The Lady Killer is comes across as a love letter to warm, ’60s Motown – before the bankruptcy, addiction, and exhaustion of the ’70s crept into the music. UK pop demigod Fraser T Smith contributes four productions that sound absolutely amped up on showman giddiness – the strings, horns and choirs never hit a sour note – and they don’t even slow down for the breakup songs.
Cee Lo sounds a little smoothed out since his agro-funk days, with maybe a little bit of helium let out of his voice, and it really compliments the uncluttered silkiness that defines the album sonically. It’s like listening to a time capsule, a particularly excellent rarities compilation, or all the greatest Motown jams that never made it to tape.
The only thing that sounds inherently new here is the post-intro curveball, Bright Lights Bigger City, which combines an electro-funk groove, swirling violins and a massive rave-synth chorus. It’s great, off-the-wall, and totally engaging, but it’s not even the biggest surprise on The Lady Killer.
The surprise comes at the very end. Producer Paul Epworth cues up a majestic organ, a robotic breakbeat and a strangely familiar guitar pluck. Of course all is revealed when Cee Lo sings the opening lyric of No One’s Gonna Love You: “It’s looking like a limb torn off.” A Band of Horses cover isn’t the first thing you’d expect from a soul singer, but when he hits that immortal chorus, amidst a truly heart-racing orchestral swell – “No one’s ever gonna love you more than I do!” – it couldn’t be a more perfect fit.

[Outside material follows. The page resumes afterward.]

Simulation summary

| formula | method | result |
|---|---|---|
| Im-3m W(111) on Fm-3m K2O(111) | r2SCAN+rVV10 | shortest nearest-neighbor distance across the interface 1.99 angstrom; potential step due to the interface dipole 4.76 eV |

Cee Lo sticks to what makes him strong all the way through The Lady Killer. And, luckily for us, what makes him strong is still miles ahead of the rest of the game. He’s crafted an album that’s sole and obsessive goal is to be enjoyed. It doesn’t have any pretenses about being great and achieves in the most basic way possible: by being impeccably organized, well-sung, and well-written, with not an ounce of filler in sight.